About a week ago, I changed the water in my aquarium. What a fool I was! I realize now I could have sold the thing to Tony Scott to shoot his next movie through. At least, I could have if he plans on making his next film look anything like Domino, which appears to have been lensed through a thick film of algae.
This isn’t very surprising, since his last opus, Man on Fire, boasted a similar appearance, but was, if anything, an even more loathsome piece of cinema. I’m not sure why Scott feels compelled to shoot these films in deliberately repellent colors and load them down with pointlessly jumbled cutting and shaky camerawork. I suspect it’s an ill-advised attempt by the director of Top Gun, Beverly Hills Cop and Days of Thunder to attain some kind of artistic credibility with critics. It ain’t working.
This isn’t a case of style-over-substance; Scott’s is merely grafted-on style instead of substance. And considering the fact that the look and the strobe-like flashes in the editing are all pretty obviously done via computer in post-production, it’s all the more grafted on.
The only thing that keeps this fraudulent biopic from being as bad as Man on Fire is that it at least doesn’t pretend to be anything other than a trash movie. Unless you factor in some absurd nonsense about mother love and saving a child’s life that gets dragged in by the scruff of the neck late in the film, Domino is just a hipper-than-thou exercise in gratuitous violence.
In fact, if this movie were even half as hip as it thinks, it’d die from an overdose of coolness.
Domino aspires to the kind of trash-masterpiece status that Tarantino achieved with the two halves of Kill Bill, but the best it manages is to be a seriously ugly, fitfully amusing mess. Ironically, the most amusing thing about the film comes from Scott’s making the entire movie in this pseudo-hallucinatory LSD-chrome approach, but then being completely up a stump when the proceedings call for him to create an hallucinatory scene where our anti-heroes are dosed with mescaline. What does he do? Nothing. This part of the film looks just like the rest, except that it brings on Tom Waits as “The Wanderer,” a sort of desert prophet-ex-machina, who appears to have wandered in from one of Oliver Stone’s more fevered excesses.
As a story … well, yes, there really was a Domino Harvety. She really was the daughter of Laurence Harvey (who died when Domino was 3, not 8, as the film has it). She really was a bounty hunter. She was also an out-lesbian, which the film never gets near. But then, with its “based on a true story … sort of” opening, Domino admits its passing relationship with truth.
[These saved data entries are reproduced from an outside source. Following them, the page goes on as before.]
First-principles data

Calculations on orthorhombic As<sub>4</sub>Cs<sub>2</sub>SnZn<sub>3</sub> (C222) with r²SCAN+rVV10 yield a minimum zinc–arsenic bond distance d<sub>min</sub> of 2.57 Å, a minimum tin–arsenic bond distance d<sub>min</sub> of 2.64 Å and a minimum cesium–arsenic bond distance d<sub>min</sub> of 3.70 Å.
Calculations on HfTcCoSn (F-43m) with DFT-r2SCAN yield a minimum hafnium–cobalt bond distance d<sub>min</sub> of 2.75 Å, a minimum hafnium–technetium bond distance d<sub>min</sub> of 2.75 Å and a minimum technetium–tin bond distance d<sub>min</sub> of 2.75 Å.
With DFT-r2SCAN, we obtain for Nb3N (Pnma) a minimum niobium–nitrogen bond distance d<sub>min</sub> of 2.13 Å.
With r²SCAN+U+rVV10, we obtain for monoclinic Ag<sub>2</sub>Cl<sub>8</sub>NiSr (P2/m) a minimum nickel–chlorine bond distance d<sub>min</sub> of 2.37 Å, a minimum silver–chlorine bond distance d<sub>min</sub> of 2.56 Å and a minimum strontium–chlorine bond distance d<sub>min</sub> of 2.81 Å.
Calculations on Sr2Pt4Zn3In (P-4m2) with DFT-r2SCAN yield a minimum platinum–zinc bond distance d<sub>min</sub> of 2.52 Å, a minimum platinum–indium bond distance d<sub>min</sub> of 2.66 Å and a minimum strontium–zinc bond distance d<sub>min</sub> of 3.28 Å.
With DFT-r2SCAN, we obtain for tetragonal CFeNi<sub>2</sub>Sc (P4/mmm) a minimum iron–carbon bond distance d<sub>min</sub> of 1.92 Å, a minimum nickel–carbon bond distance d<sub>min</sub> of 1.93 Å and a minimum scandium–nickel bond distance d<sub>min</sub> of 2.72 Å.
With DFT-r2SCAN, we obtain for Ca2IrZn2 (C2/m) a minimum iridium–zinc bond distance d<sub>min</sub> of 2.48 Å and a minimum calcium–iridium bond distance d<sub>min</sub> of 3.00 Å.
Calculations on tetragonal AuMg<sub>2</sub>Sc (P4mm) with DFT-r2SCAN yield a minimum scandium–gold bond distance d<sub>min</sub> of 2.85 Å, a minimum magnesium–gold bond distance d<sub>min</sub> of 2.92 Å and a nearest-neighbour Mg–Mg distance of 3.04 Å.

So it’s probably unfair to carp about any departures from reality, but it’s certainly reasonable to complain that what replaces reality isn’t very good or compelling. It’s equally fair to note that Keira Knightley, who plays Domino, simply can’t carry a film and looks even less impressive next to Mickey Rourke’s laidback cool and Christopher Walken’s manic energy. And no amount of algae-coated, peripatetic camera work is going to change that. Rated R for strong violence, pervasive language, sexual content/nudity and drug use.